One key to helping your merchant make a purchasing decision is discovering what drives their decision making process, in other words, what motivates them. The word motivation, like the word emotion, comes from the Latin root meaning “to move,” and the psychology of motivation is the study of what moves us, why we do what we do. For our purposes, motivation will refer to any process that causes your merchant to move toward a goal or away from an unpleasant situation.
Remember the two controlling factors in most people’s lives are:
- The Need to Avoid Pain Away From Motivation
and
- The Desire to Benefit or Gain Pleasure Toward Motivation
These motivation strategies are nothing new; Aristotle observed this phenomenon thousands of years ago. One interesting finding is that the majority of people will react out of fear of loss more than the desire to benefit or gain pleasure. Your goal should always be to support your merchant in making powerful decisions that help grow and improve business.
When you uncover what motivates your buyer in the decision making process your commitment ratio will improve drastically. One way to discover their style is during your pre-talk or small talk phase of the sales process. Instead of the usual chatter, ask a simple question, and as the person answers, you can discover their hidden strategy for making decisions. Try something like this, “how did you first get started in your (business, career, industry, etc.)?” or “what do you find most challenging about (being a small business owner, your line of work, etc.)?”
While the person is answering, listen for any point at which they express having made a decision, and then we ask them the critical question to discovering how they think: “How did you decide that?” These are process questions that will unveil the mental steps they follow to come to a conclusion and take action.
Let’s say the dialogue goes like this:
You: “So Jim, I’m curious, how did you first get into this line of work?”
Jim: “Well it’s funny you should ask. At first I was planning to be a lawyer, but when I completed college I took a summer job in construction sales.”
You: “Wow, that was an unexpected change. I’m curious, how did you decide to take open a construction business?”
Here is where deep listening comes in, where you begin to listen beyond the content to the process they are about to describe. All decisions have a directional component and there are only two possible directions: toward or away from.
So let’s say that Jim in our example above says, “Well, my family was pretty poor and I had to work my way through school washing dishes, and I was determined to never have to do that kind of work again to make a living. So I went into the construction business for what I thought would be just a summer job.”
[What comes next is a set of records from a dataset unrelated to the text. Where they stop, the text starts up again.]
Relaxed surfaces of FeInCo2 (Fm-3m)

Miller indices refer to the conventional cell with roughly a = 5.9 Å. A slab's termination, or an adsorbate's site, needn't be the most stable one. Unless it was free, the lattice is the bulk crystal's, which may come from another functional.

A (100) slab (16 Co, 8 Fe and 8 In atoms, net moment 49.7 μB), relaxed in r2SCAN:
32
Lattice="4.201 0 0 0 8.402 0 0 0 26.2223" pbc="T T F"
In 2.101 8.023 6.855
Co 0 6.38 7.602
In 2.101 2.14 8.461
Fe 0 0 8.803
Fe 0 4.261 8.799
Co 2.101 6.209 8.762
Co 2.101 4.264 10.048
Co 0 2.112 10.081
Co 0 6.302 10.083
Co 2.101 8.317 10.063
In 0 0.017 11.629
Fe 2.101 2.093 11.62
In 0 4.197 11.632
Fe 2.101 6.298 11.644
Co 0 2.11 13.113
Co 2.101 4.192 13.11
Co 0 6.305 13.108
Co 2.101 8.398 13.114
Fe 0 0.003 14.578
In 2.101 2.104 14.59
Fe 0 4.209 14.603
In 2.101 6.285 14.593
Co 2.101 -0.001 16.14
Co 2.101 4.19 16.141
Co 0 2.037 16.174
Co 0 6.386 16.159
Fe 2.101 2.041 17.424
Fe 2.101 6.301 17.419
Co 0 0.092 17.46
In 0 4.162 17.761
Co 2.101 8.323 18.621
In 0 6.68 19.367

A (100) slab (16 Co, 8 Fe and 8 In atoms, net moment 48.8 μB), relaxed in r2SCAN with the first 16 atoms held:
32
Lattice="4.201 0 0 0 8.402 0 0 0 24.737" pbc="T T F"
In 0 0 10.141
Fe 2.101 2.101 10.141
In 0 4.201 10.141
Fe 2.101 6.302 10.141
Co 2.101 0 11.626
Co 0 2.101 11.626
Co 2.101 4.201 11.626
Co 0 6.302 11.626
Fe 0 0 13.111
In 2.101 2.101 13.111
Fe 0 4.201 13.111
In 2.101 6.302 13.111
Co 2.101 0 14.596
Co 0 2.101 14.596
Co 2.101 4.201 14.596
Co 0 6.302 14.596
In 2.101 2.102 6.959
In 2.101 6.302 6.962
Fe 0 0.001 7.354
Fe 0 4.201 7.354
Co 2.101 0.001 8.558
Co 0 2.101 8.56
Co 2.101 4.201 8.558
Co 0 6.301 8.56
Fe 2.101 2.097 15.841
Fe 2.101 6.34 15.793
In 0 0.235 16.402
In 0 3.894 16.48
Co 0 6.313 17.462
Co 2.101 5.028 17.754
Co 2.101 7.407 17.831
Co 2.101 2.747 18.063

A (110) slab (10 Co, 5 Fe and 5 In atoms, net moment 29.7 μB), relaxed in r2SCAN:
20
Lattice="4.201 0 0 0 5.9411 0 0 0 22.742" pbc="T T F"
In 0 2.971 6.876
Co 2.101 1.428 7.187
Co 2.101 4.514 7.187
Fe 0 0 7.372
Co 0 1.543 9.203
Fe 2.101 2.971 9.23
Co 0 4.398 9.203
In 2.101 0 9.329
Fe 0 0 11.371
Co 2.101 1.511 11.371
In 0 2.971 11.371
Co 2.101 4.431 11.371
In 2.101 0 13.413
Co 0 1.543 13.539
Fe 2.101 2.971 13.512
Co 0 4.398 13.539
Fe 0 0 15.37
Co 2.101 1.428 15.555
Co 2.101 4.514 15.555
In 0 2.971 15.866

A (311) slab (24 Co, 12 Fe and 12 In atoms, net moment 74.6 μB), relaxed in r2SCAN:
48
Lattice="7.2764 0 0 2.4255 8.0443 0 0 0 25.0879" pbc="T T F"
In 2.72 3.599 6.948
Co 3.3 7.824 7.729
Co 7.624 4.276 7.988
Fe 4.832 5.132 8.199
Fe 3.426 1.12 8.259
Co 1.266 2.019 8.479
In 5.989 2.323 8.534
Co 2.454 5.714 8.51
In 7.344 6.779 8.62
Co 4.832 7.29 9.315
Co 3.708 3.266 9.394
Fe 7.22 0.003 9.914
Fe 1.321 4.024 10.067
Co 6.166 4.71 10.128
Co 4.816 0.747 10.27
In 2.359 1.481 10.769
In 3.685 5.458 10.794
Co 7.185 2.207 11.092
Co 8.464 6.247 11.129
Fe 4.884 2.92 11.638
Fe 6.089 6.927 11.625
Co 3.617 7.669 12.058
Co 2.447 3.658 12.17
In 7.273 4.384 12.524
In 6.067 0.37 12.564
Co 3.616 1.096 12.918
Co 4.872 5.128 13.03
Fe 1.18 1.833 13.45
Fe 2.4 5.871 13.463
Co 6.155 2.546 13.996
Co 7.301 6.551 13.959
In 3.705 3.273 14.319
In 4.804 7.34 14.294
Co 1.248 4.006 14.817
Co 7.174 0.044 14.96
Fe 4.742 0.729 15.02
Fe 6.12 4.75 15.174
Co 2.355 1.488 15.693
Co 3.657 5.507 15.773
In 8.421 6.019 16.468
In 7.351 2.431 16.554
Co 4.797 2.734 16.609
Co 6.035 7.084 16.578
Fe 2.637 3.633 16.829
Fe 3.657 7.666 16.889
Co 5.716 0.477 17.1
Co 5.189 4.974 17.359
In 3.344 1.154 18.14

A (331) slab (32 Co, 16 Fe and 16 In atoms, net moment 97.8 μB), relaxed in r2SCAN:
64
Lattice="8.402 0 0 2.1005 9.1559 0 0 0 25.2439" pbc="T T F"
In 2.095 5.199 6.528
Fe 10.477 9.113 7.405
In 6.295 6.244 7.694
Co 3.489 7.118 7.776
Co 9.086 7.115 7.809
Co 4.126 4.819 8.221
Co 8.465 4.811 8.202
Fe 2.079 3.325 8.598
In 2.238 0.447 8.747
Fe 6.327 3.445 8.677
In 6.194 0.503 8.897
Co 8.414 1.926 8.91
Co 4.202 2.111 8.985
Co 2.087 5.705 9.363
Co 2.099 8.218 9.526
Co 6.311 8.142 9.56
Fe 4.308 6.774 10.023
Fe 8.308 6.788 10.05
Co 6.317 5.295 10.255
In 8.561 3.926 10.587
In 4.021 4.018 10.633
Co 2.128 2.231 10.798
Co 6.277 2.441 10.855
Fe 4.223 0.941 11.23
Fe 8.383 0.965 11.233
Co 4.158 8.688 11.424
Co 8.44 8.725 11.522
In 2.097 7.157 11.918
In 6.305 7.312 12.008
Co 8.362 5.784 12.341
Co 4.247 5.829 12.37
Fe 6.312 4.333 12.525
Fe 2.09 4.341 12.719
Co 4.155 2.845 12.874
Co 8.442 2.89 12.903
In 2.097 1.362 13.236
In 6.305 1.517 13.326
Co 10.465 9.105 13.722
Co 6.344 9.142 13.82
Fe 4.179 7.733 14.013
Fe 8.421 7.709 14.011
Co 2.125 6.233 14.389
Co 6.274 6.443 14.446
In 4.381 4.656 14.611
In 8.243 4.748 14.656
Co 2.085 3.379 14.989
Fe 4.094 1.9 15.221
Fe 8.496 1.886 15.194
Co 2.091 0.532 15.684
Co 6.303 0.456 15.718
Co 6.315 2.969 15.881
Co 4.2 6.563 16.259
Co 8.39 6.748 16.334
In 2.208 8.171 16.347
In 6.164 8.227 16.497
Fe 2.075 5.229 16.566
Fe 6.323 5.349 16.646
Co 4.276 3.855 17.023
Co 8.339 3.863 17.042
Co 7.718 1.559 17.435
Co 4.914 1.556 17.468
In 2.107 2.43 17.55
Fe 8.428 8.717 17.838
In 6.307 3.475 18.715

How is Jim motivated in this example? Is he motivated to move toward something or does his answer indicate that he is more prompted by moving away from something? The answer is that he went into the construction business to move away from being poor and washing dishes. If Jim had said instead, “I saw the construction business as a way to make more money than I had while washing dishes and it seemed like exciting work,” then clearly the motivational direction would be toward.
Remember, this is all being discovered during the small talk. Jim has no idea that by answering your question he is telling you not just what he did or even why he did it, but more importantly how. But it is not just “how he got into the construction business,” it is how he chooses or decides anything.
The most obvious implication is that when you begin your sales process with Jim by talking about what you do and when you make your final recommendation, how will you frame it? Will you frame your solution as helping Jim to move away from or avoid a problem, or will you frame your solution as helping Jim to move towards what he wants in life?
Neither tactic is better than the other; the key is learning to uncover your prospect’s strategy and then framing your solution in a way that fits their decision making style.